Directed by Jonathan Demme. Starring Paul Le Mat, Mary Steenburgen, Pamela Reed, Jason Robards, Jack Kehoe, Cheryl Smith, Rick Lenz, Michael J. Pollard. [R]

A rhapsodic, imaginative slice-of-life comedy inspired by one of those wild true stories that begs to be dramatized but needs the proper approach, and director Demme and scribe Bo Goldman found it. Genial working-class nobody Melvin Dummar (Le Mat) is driving through the Nevada desert when he picks up an irascible stranger who crashed his motorcycle…an irascible stranger who turns out to be rich, reclusive loon Howard Hughes (Robards). Howard doesn’t reveal this fact to Melvin, though, nor does Howard ever speak to Melvin again before croaking and leaving a hefty sum to his “savior” in a contested Last Will and Testament. Goldman writes gracefully about cornball quirks and dreamer blues, a vision of Americana that’s at once effervescent and brittle, and the film really comes to life when the second half of the double billing is as hard to find as the real feller, creating a ballad of sorrow and joy following Melvin’s janky exploits.

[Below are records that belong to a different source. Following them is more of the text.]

Simulation summary

amorphous InGaZnO4 of low density (4.75 g/cm³), O atom (bonded to 1 In and 2 Zn; 3.53 Å from the defect) at an O vacancy holding one H (charge -1; as H on metal; the missing O was bonded to 2 In and 1 Ga; nearest metals Ga at 1.9 Å, In at 2.0 Å, In at 3.1 Å, Zn at 3.1 Å and In at 3.8 Å) | r2SCAN meta-GGA (remark: such values missed their lab check; a learned potential made the glass; it may ionize in a larger cell; metals trap two of the electrons, and in HSE06 such forms are almost never as stable as charge +1) | ¹⁷O quadrupole coupling constant (C_Q): 4.55 MHz | electric field gradient asymmetry parameter: 0.35
α-quartz SiO2(0001) with 9.7 OH per nm², all in geminal Si(OH)2 pairs, etch step (*O)2SiF(OH) + HF(g) + H2O(g) → (*O)SiF2(OH) + *OH + H2O(g) (HF breaking the Si-O back bond, with H2O as the proton's relay), 1.44 nm² cell | RPBE//r2SCAN+rVV10 (remark: not checked against measurements) | joint adsorption energy of both molecules prior to reaction, with negative values for bound states: -0.43 eV | energy change of reaction, separated reactants to products after desorption: 0.71 eV | best-site net reaction energy including product desorption, relative to the separated reactants: -0.04 eV | energy of reaction from the isolated reactants to the adsorbed products, without desorption: 0.57 eV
Simulation summary

At the PBEsol ΔSCF on r²SCAN+rVV10 geometries level, a surface Al atom (bonded to 4 O, and to F of the adsorbate; 1.5 Å below the adsorbate-free surface's top heavy atom) beside reacted ClF3 (split into ClFO (with O from the slab, with no bond to the surface) and 2 × F (on Al)) on a-Al2O3 (7.2 OH/nm²) (coverage 0.90 per nm²) (remark: its lab check passed, but had no case like this; one small patch, and a learned potential made the glass; the surface is metastable, as it has a lower form; its calibration, in a metal, may not carry over; other products may be lower) shows an Al 2p3/2 core-level binding energy (CLBE, from the surface's pre-adsorption vacuum level, aligned to one measured peak) of 79.59 eV.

Simulation summary

hybrid DFT (HSE06) predicts that the (11-20) surface of GeSi5C2 [P3m1] (6.7 Å film) has a calculated energy gap of 0.55 eV.
DFT-PBEsol gives Hf4MnFe3 [P4/mmm] a calculated energy gap of 0.00 eV.
DFT-PBEsol predicts that HfTiTaPd [P4mm] has a calculated energy gap of 0.00 eV.
PBEsol+DMFT predicts that CrMn2Si [P4/mmm] has a calculated energy gap of 0.00 eV.
DFT-PBEsol gives the (11-20) surface of BaSrPt2Ga2 [P-3m1] (10.9 Å film) a calculated energy gap of 0.00 eV.
r²SCAN+rVV10 gives a (0001)-oriented NbNi3 surface [P6_3/mmc] (8.5-Å-thick slab) a calculated energy gap of 0.00 eV.
vdW-DF-C09 predicts that a (001)-oriented HfCoGe surface [Pnma] (7.1-Å-thick slab) has a calculated energy gap of 0.00 eV.
DFT (LDA) gives Sn4Ge4Se5Te3 [Pm] a calculated energy gap of 0.58 eV.
r²SCAN0 predicts that Ba8CaSe3Te6 [P31m] has a calculated energy gap of 3.20 eV.
HISS gives a (110)-oriented CaLaZnIn surface [F-43m] (10.7-Å-thick slab) a calculated energy gap of 0.00 eV.
HSE12s predicts that the (010) surface of Au3Ag4 [Immm] (8.2 Å film) has a calculated energy gap of 0.00 eV.
r²SCAN+SOC gives a (110)-oriented B2 VRu surface (4.2-Å-thick slab) a calculated energy gap of 0.00 eV. As measured, bulk VRu (CsCl type, Pm-3m) has a band gap of 0 eV (a metal, no gap).
PBEsol+DMFT predicts that Pt6Ni2Al [C2/m] has a calculated energy gap of 0.00 eV.
DFT (LDA) predicts that the (11-20) surface of Mg2SeTe [R-3m] (8.0 Å film) has a calculated energy gap of 0.98 eV.
hybrid DFT (HSE06) gives AuAl [I4/mcm] a calculated energy gap of 0.00 eV. Experimentally, AuAl (phase not stated) has a band gap of 0 eV (metallic, no gap).
HSE03 gives AuAl8 [I4/mmm] a calculated energy gap of 0.00 eV.
hybrid DFT (HSE06) predicts that a (100)-oriented WZnAl2 surface [I-4m2] (5.5-Å-thick slab) has a calculated energy gap of 0.00 eV.
PBEsol+DMFT gives Y2CoAl [P4/mmm] a calculated energy gap of 0.00 eV.
hybrid DFT (HSE06) predicts that a (101)-oriented ZrPd2Zn2 surface [P4/mbm] (10.6-Å-thick slab) has a calculated energy gap of 0.00 eV.
PBEsol+DMFT gives a (001) film of FeF2 (about 10 Å thick, with H for the outermost F) a calculated energy gap of 2.33 eV.
DFT-PBEsol predicts that a (0001)-oriented MgZrO3 surface [R-3] (9.4-Å-thick slab) has a calculated energy gap of 4.26 eV.
HSE12s gives Ag7AuSn [Imm2] a calculated energy gap of 0.00 eV.
HSE12 predicts that a (100)-oriented FrAlPo2 surface [C2/c] (11.2-Å-thick slab) has a calculated energy gap of 2.15 eV.
HSE12s predicts that a (110)-oriented Rb2MgCdF6 surface [Fm-3m] (11.9-Å-thick slab) has a calculated energy gap of 5.47 eV.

## Mg2Rh5AlB2 (P4/mbm), Ga substituting for B, 1 in 8
r2SCAN results
substitution energy: 1.43 eV

## HfTe3Se (Ama2)
PET-OMAD-S (machine-learned potential) results
volume: 28.8 Å³/atom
Computed values

## Co2Si (001) (Pnma) on top of AlN (11-20) (P6_3mc)
r2SCAN+rVV10 results
minimum interfacial distance: 1.82 Å
interfacial dipole energy: 0.690 eV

Computed values

tetragonal TiNi4Al5 [#123] by SevenNet-0 (machine-learned potential) => bulk modulus K 166 GPa
Zr3MoCo2Cu2 [P4mm] by PBEsol => E_form 0.0 eV per atom
orthorhombic Ag2HgGeSe4 [#31], +2% (001) biaxial strain by PET-OMat-S (machine-learned potential) => E(ε) − E(0) 4.852 meV per atom, half-trace of the in-plane stress tensor (compression negative) 1.400 GPa
tetragonal AgCu2PS4 [#121] by r2SCAN => mean atomic volume 18 Å^3/atom
orthorhombic ZrTaPt8 [#65] by SCAN => average DOS within approximately ±0.2 eV of the Fermi level 0.949 states/eV per atom
rhombohedral CaY2ZrO6 [#146] by GAM => calculated band gap Eg 4.6 eV
Sr3Ca3Pb10 [C2], on the lattice of Sr3Ca3Sn10 by HSE12s => average DOS within approximately ±0.4 eV of the Fermi level 0.389 states/eV per atom
monoclinic C10H8N2S2 [#14], 3 GPa by HSE06+D3 => calculated band gap Eg 3.4 eV
tetragonal lithia [#136] by DD-PBE0 => calculated lowest direct bandgap 6.601 eV
orthorhombic Cs4Cu2PBi [#38] by LDA => mean atomic volume 33 Å^3/atom
triclinic C8H7BrO2 [#2], 4 GPa by rVV10 => lowest q = 0 optical phonon frequency ν_opt (minus sign if imaginary) 61.26 1/cm
monoclinic Ga4NP2As [#8] by HSE06 => calculated lowest direct bandgap 0.459 eV
Zr2Ni3 [Cmce] by r2SCAN => E_form -0.4 eV per atom
Fe3Co [P2/m] by BEEF-vdW (remark: without LO-TO splitting) => highest phonon wavenumber at q = 0 (without LO–TO splitting) 304 1/cm
tetragonal Ba9Ge4O [#87], +1.5% uniaxial deformation along [001], cell otherwise fixed by HSE06 => calculated band gap Eg 0.4 eV
monoclinic K2TeBr4I2 [#12] by r2SCAN => calculated lowest direct bandgap 2.312 eV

First-principles data

## rhombohedral Eu1 Pb1 Se1 Te1 (space group R3m), ε_biax = +1.5% in the (0001) plane, all other strains zero
GGA-PBEsol results
calculated band gap: 0.00 eV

[GGA-PBEsol] Zn2SbBr (P3m1): volume per atom = 28.0 Å3/atom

Calculated properties

* SnGe$_2$N$_4$ (space group Imma), biaxially strained by +0.5% in the (010) plane: hybrid DFT (HSE06) calculated VBM–CBM gap 2.01 eV
* MgCa$_2$F$_6$ (space group P$\bar{3}$1m), under uniaxial strain of -3% in the [0001] direction: hybrid DFT (HSE06) calculated VBM–CBM gap 8.97 eV
* YGaN$_2$ (space group P$\bar{4}$m2): HSE06@PBE calculated VBM–CBM gap 1.54 eV
* ordered InAs$_{0.5}$P$_{0.5}$ (space group P4/mmm): DFT (LDA) calculated VBM–CBM gap 0.00 eV
* ordered PbBeS$_{0.5}$Se$_{1.5}$ (space group P3m1): evGW@r2SCAN calculated VBM–CBM gap 0.67 eV
* CaHg$_3$F$_8$ (space group Pm$\bar{3}$m): B3PW91 calculated VBM–CBM gap 3.90 eV
* CdPd$_2$Cu (space group Fm$\bar{3}$m): hybrid DFT (HSE06) calculated VBM–CBM gap 0.00 eV
* antimony(III) oxide (space group P2$_1$/c), -3.6% (010) biaxial strain, out-of-plane dimension fixed: evGW0@r2SCAN calculated VBM–CBM gap 3.26 eV; vs experiment: unstrained Sb2O3 (phase not stated): band gap = 4.2 eV
* tetragonal germania, under uniaxial strain of +1.6% in the [001] direction, other dimensions fixed: hybrid DFT (HSE06) calculated VBM–CBM gap 3.38 eV; vs experiment: unstrained GeO2 (rutile, P42/mnm): optical gap = 5.35 eV (direct-allowed transition)
* GeC2N4 (space group Pn-3m): hybrid DFT (HSE06) calculated VBM–CBM gap 5.67 eV
* Nb4NiRu (space group P2/m): DFT (r2SCAN) calculated VBM–CBM gap 0.00 eV
* silicon carbide (space group P3m1), under uniaxial strain of +3% in the [11$\bar{2}$0] direction: HLE17 calculated VBM–CBM gap 2.32 eV; vs experiment: unstrained SiC (4H, P63mc): band gap = 3.2 eV (298 K)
{"formula": "tetragonal silver gallium ditelluride", "sg": "I4̄2d, No. 122", "xc": "HSE06", "theoretical band gap [eV]": 1.19, "lab value": "band gap = 1.35 eV (chalcopyrite)"}
{"formula": "trigonal lithium chromium telluride LiCrTe₂", "sg": "P3̄m1, No. 164", "xc": "PBEsol", "theoretical band gap [eV]": 0.00}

{"formula": "SiCO4", "sg": "Cc", "xc": "DFT-PBE", "ΔE_f [eV/atom]": -1.70}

RhBe3 in P6_3/mmc, no. 194 by r2SCAN → density 5.78 g/cm³, energy above competing phases 31 meV/atom, cohesive energy 4.67 eV/atom, states at Fermi level 0.27 per eV per atom
marcasite-type RuP2 in Pnnm by r2SCAN → lattice thermal conductivity in its best direction at 300 K by the Boltzmann equation in r2SCAN 41.26 W/(m K), free path beyond which half of the heat is carried at 300 K by the Boltzmann equation in r2SCAN 82.0 nm, mean lattice thermal conductivity with one isotope of each element at 300 K by the Boltzmann equation in r2SCAN 43.63 W/(m K)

Computed values

When a (010)-oriented surface of AgInSTe (Cc, #9) (4.3 Å thin film) is calculated with PBEsol, the surface energy is 0.30 J/m2.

{"compound": "Au₂GaMg₃Y₃", "space_group": "P-62m, #189", "system": "(10-10) surface, 6.6 Å thick layer", "method": "HSE06", "remark": "doubtful: it includes the strain energy of another functional's geometry", "surface energy per unit area [J/m^2]": 1.31}
{"compound": "Ga₂HfNb₂", "space_group": "P4/mbm, #127", "method": "PBEsol", "C33 [GPa]": 261.3, "C44 [GPa]": 125.7, "VRH Poisson's ratio": 0.233, "longitudinal sound velocity v_l (polycrystalline) [km/s]": 5.578, "shear sound speed (polycrystalline) [km/s]": 3.291, "Debye temperature Θ_D from the average sound velocity [K]": 421.8}
{"compound": "Nb₃Rh₇", "space_group": "C2/m, #12", "method": "SevenNet-0 (machine-learned potential)", "incompressibility [GPa]": 231}
{"compound": "BiSb₅Sr₈", "space_group": "I-4, #82", "system": "neutral O at an interstitial site (Oᵢ), 28 atoms/cell", "method": "OFR2", "N(E) within ~0.4 eV of E_F [states/eV per atom]": 0.575}
{"compound": "Ge₂P₂Sr", "space_group": "R-3m, #166", "system": "ultrathin sheet, 1 layer thick", "method": "HSE06", "remark": "doubtful: it includes the strain energy of another functional's geometry", "formation energy from the elements [eV/atom]": -0.36}
{"compound": "Te₂Y", "space_group": "P4/nmm, #129", "method": "HSE06", "remark": "doubtful", "N(E) within ~0.4 eV of E_F [states/eV per atom]": 0.113}
{"compound": "AgGa₅Mg₄", "space_group": "P4/mmm, #123", "system": "(101) surface, 8.9 Å thick layer", "method": "PBEsol", "WF [eV]": 3.94}
{"compound": "CaCl₆CsMn", "space_group": "C2, #5", "method": "PBEsol", "net spin moment [Bohr magnetons per atom]": 0.44}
Crystal & Case & Theory & Remark & Principal ¹¹⁹Sn hyperfine coupling constant of smallest magnitude [MHz] & ¹¹⁹Sn hyperfine A-tensor eigenvalue with the second-largest absolute value [MHz] & tin-119 hyperfine tensor eigenvalue with the largest absolute value [MHz] \\
\hline
tetragonal rutile stannic oxide & V$_\text{Sn}$ defect, charge -3, spin 1/2, about C1 symmetry, nucleus: Sn with 6 O at 2.04 to 2.08 Å, 3.97 Å from the atom with the most spin & HSE06 & the isotropic part lacks core polarization & 20.3 & 21.1 & 21.4 \\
First-principles data

We ran PBEsol on YRu2Si2 (space group I4/mmm) (at 4 GPa) and found that its density of states N(E) averaged over approximately E_F ± 0.2 eV is 0.504 states/eV per atom.
When Co3Ge2 (space group P-6m2) (+1.5% uniaxial strain along [0001]) is calculated with SCAN, the density of states N(E) averaged over approximately E_F ± 0.2 eV is 0.903 states/eV per atom, the spin polarization ratio near the Fermi energy is -61.45 % and the largest local magnetic moment (spin contribution) is 1.526 μB.
We ran PBEsol on Au₃Li (space group I4/mmm, #139) (+2.25% biaxial (001) strain at constant perpendicular cell length) and found that its density of states N(E) averaged over approximately E_F ± 0.2 eV is 0.266 states/eV per atom and its mean magnitude of the group velocity on the Fermi surface is 10.06 10⁵ m/s.
When WSi (space group P-6m2) is calculated with rSCAN, the density of states N(E) averaged over approximately E_F ± 0.2 eV is 0.302 states/eV per atom and the mean magnitude of the group velocity on the Fermi surface is 5.093 10⁵ m/s.
We ran PBE on HfN (space group Fm3̄m, #225) (in the unit cell of TiN) and found that its density of states N(E) averaged over approximately E_F ± 0.2 eV is 0.248 states/eV per atom and its mean magnitude of the group velocity on the Fermi surface is 12.58 10⁵ m/s.
When HgZn2Pb (space group F-43m) is calculated with PBEsol, the density of states N(E) averaged over approximately E_F ± 0.2 eV is 0.405 states/eV per atom and the mean magnitude of the group velocity on the Fermi surface is 11.06 10⁵ m/s.
We ran PBEsol on CeLi₂P₂ (space group P4/nmm, #129) and found that its density of states N(E) averaged over approximately E_F ± 0.2 eV is 1.413 states/eV per atom, its spin polarization ratio near the Fermi energy is 86.73 % and its largest local magnetic moment (spin contribution) is 0.805 μB.
We ran PBE+SOC on Sb₂SiZn (space group P4/mmm, #123) (in the unit cell of ZnSiBi₂) and found that its density of states N(E) averaged over approximately E_F ± 0.2 eV is 0.519 states/eV per atom.
When Al₂RhRu₃Ti₂ (space group P4/mmm, #123) (+2% biaxial (001) strain at constant perpendicular cell length) is calculated with PBE, the density of states N(E) averaged over approximately E_F ± 0.2 eV is 0.380 states/eV per atom, the strain energy E_s is 15.39 meV atom⁻¹ and the average in-plane stress (σ_xx + σ_yy)/2 (tensile > 0) is 8.949 GPa.
We ran PBEsol on rock-salt LaSe (space group Fm-3m) and found that its density of states N(E) averaged over approximately E_F ± 0.2 eV is 0.594 states/eV per atom and its mean magnitude of the group velocity on the Fermi surface is 6.878 10⁵ m/s.
When ReS₂TaTe₂ (space group P3m1, #156) is calculated with PBE, the density of states N(E) averaged over approximately E_F ± 0.2 eV is 0.845 states/eV per atom.
When Al₃NiRu₂ (space group P3̄m1, #164) is calculated with WC, the density of states N(E) averaged over approximately E_F ± 0.2 eV is 0.239 states/eV per atom.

Computed values

| crystal | symmetry | method | remark | maximum zone-center phonon frequency (no LO-TO splitting) [cm-1] |
|---|---|---|---|---|
| BaCdPt2O6 | Amm2 | r²SCAN | without LO-TO splitting | 694 |
| Ti2MnIr2CuGa2 | P-4m2 | MACE-MPA-0 (machine-learned potential) | without LO-TO splitting | 250 |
DFT results

Crystal	Symmetry	System	Method	Remark	Result	measured
cubic antiperovskite Sr3PbO	-	-	revTPSS	-	volume 28 Å³ per atom	volume = 27.32 Å³/atom (diffraction)
Pb2AlTaO6	P4/mmm	-	rev-vdW-DF2	-	volume 12 Å³ per atom	-
CsTlCl3	Fm-3m	-	PET-OMAD-S (machine-learned potential)	-	volume 34 Å³ per atom	-
MgPbO2	-	sheet	GGA-PBE	doubtful	electron affinity 2.1 eV	-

| crystal | space group | system | experiment | theory | result |
|---|---|---|---|---|---|
| ordered ZrS1.75Se0.25 | P3m1, No. 156 | - | - | PET-MAD-S 1.6+D3(BJ) (machine-learned potential) | compression modulus 39 GPa |
| CdSc2Se4 | - | two-dimensional crystal | - | DFT-PBEsol | average in-plane Young's modulus Y_2D 46.78 N/m |
| SD-Li2PNO2 | - | biaxially strained by +2% in the (010) plane | Li2PNO2 (Cmc21): a = 9.069, b = 5.4, c = 4.686 Å (powder X-ray diffraction, on the paper's own axes) | DFT-PBEsol | lattice constant a 9.212 Å; cell length b 5.342 Å; lattice parameter c 4.796 Å; theoretical density 2.557 g cm⁻³; mean nearest-neighbour (NN) spacing 1.705 Å; shortest P–neighbor distance in the first coordination shell 1.561 Å |
| In2GaP2As | I-4m2, No. 119 | - | - | DFT (LDA) | VRH shear modulus G 36.14 GPa; polycrystalline Young's modulus (Hill) 92.80 GPa; elastic stiffness coefficient c11 126.9 GPa; elastic stiffness coefficient c12 31.37 GPa; elastic stiffness coefficient c13 55.41 GPa |
| Li2TaNbO6 | C2 | +2% uniaxial strain along [001] | - | rSCAN | m_e* 2.75 m_0 |
| cubic PbTiO3 | Pm-3m | - | PbTiO3 (tetragonal perovskite, P4mm): Poisson's ratio = 0.2; PbTiO3 (P4mm): Debye temperature = 337 K (polycrystal, calorimetric, specific heat) | DFT-r2SCAN | Voigt-Reuss-Hill Poisson ratio ν_VRH 0.271; isotropic aggregate V_P 6.394 km/s; shear sound speed (polycrystalline) 3.586 km/s; Debye temperature from elastic constants 517.2 K |
| CrMnSe2 | P4/mmm, No. 123 | - | - | DFT-HSE06 | magnetic moment 2.25 μB per atom |
| ordered CdS0.5Se0.5 | P3m1, No. 156 | uniaxial strain ∥ [11-20]: +1.5% | - | DFT-PBEsol | m_e* 0.08 m_0 |
| ordered Cd0.5Hg0.5S0.25Te0.75 | Pm, No. 6 | - | - | DFT-PBEsol | frequency of the lowest Γ-point optical mode (negative values denote imaginary frequencies) 21.35 cm^-1 |
| Rb2AgTiF6 | Fm-3m, No. 225 | - | - | SevenNet-l3i5 (machine-learned potential) | formation energy from the elements -2.75 eV per atom |
| MnPtTe2 | Pmma, No. 51 | ε = +2% along [100], all other strain components zero | - | DFT-HSE06 | calculated energy band gap 0.00 eV |
| rhombohedral ScCuO2 | - | - | - | DFT-PBEsol | m_e* 0.66 m_0 |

It’s such a treasure, in fact, that there’s no depressing comedown once the will/courtroom plot kicks into gear toward the end (the weakest stretch, but hardly worthless, with a nice kiss-off to materialism before such an ideal became pure fantasy a few years later). Goldman won an Academy Award, as did Steenburgen as Melvin’s first wife, a flaky tap-dancer-slash-go-go-dancer. Dabney Coleman, John Glover, Charles Napier, and Gloria Grahame all have small roles.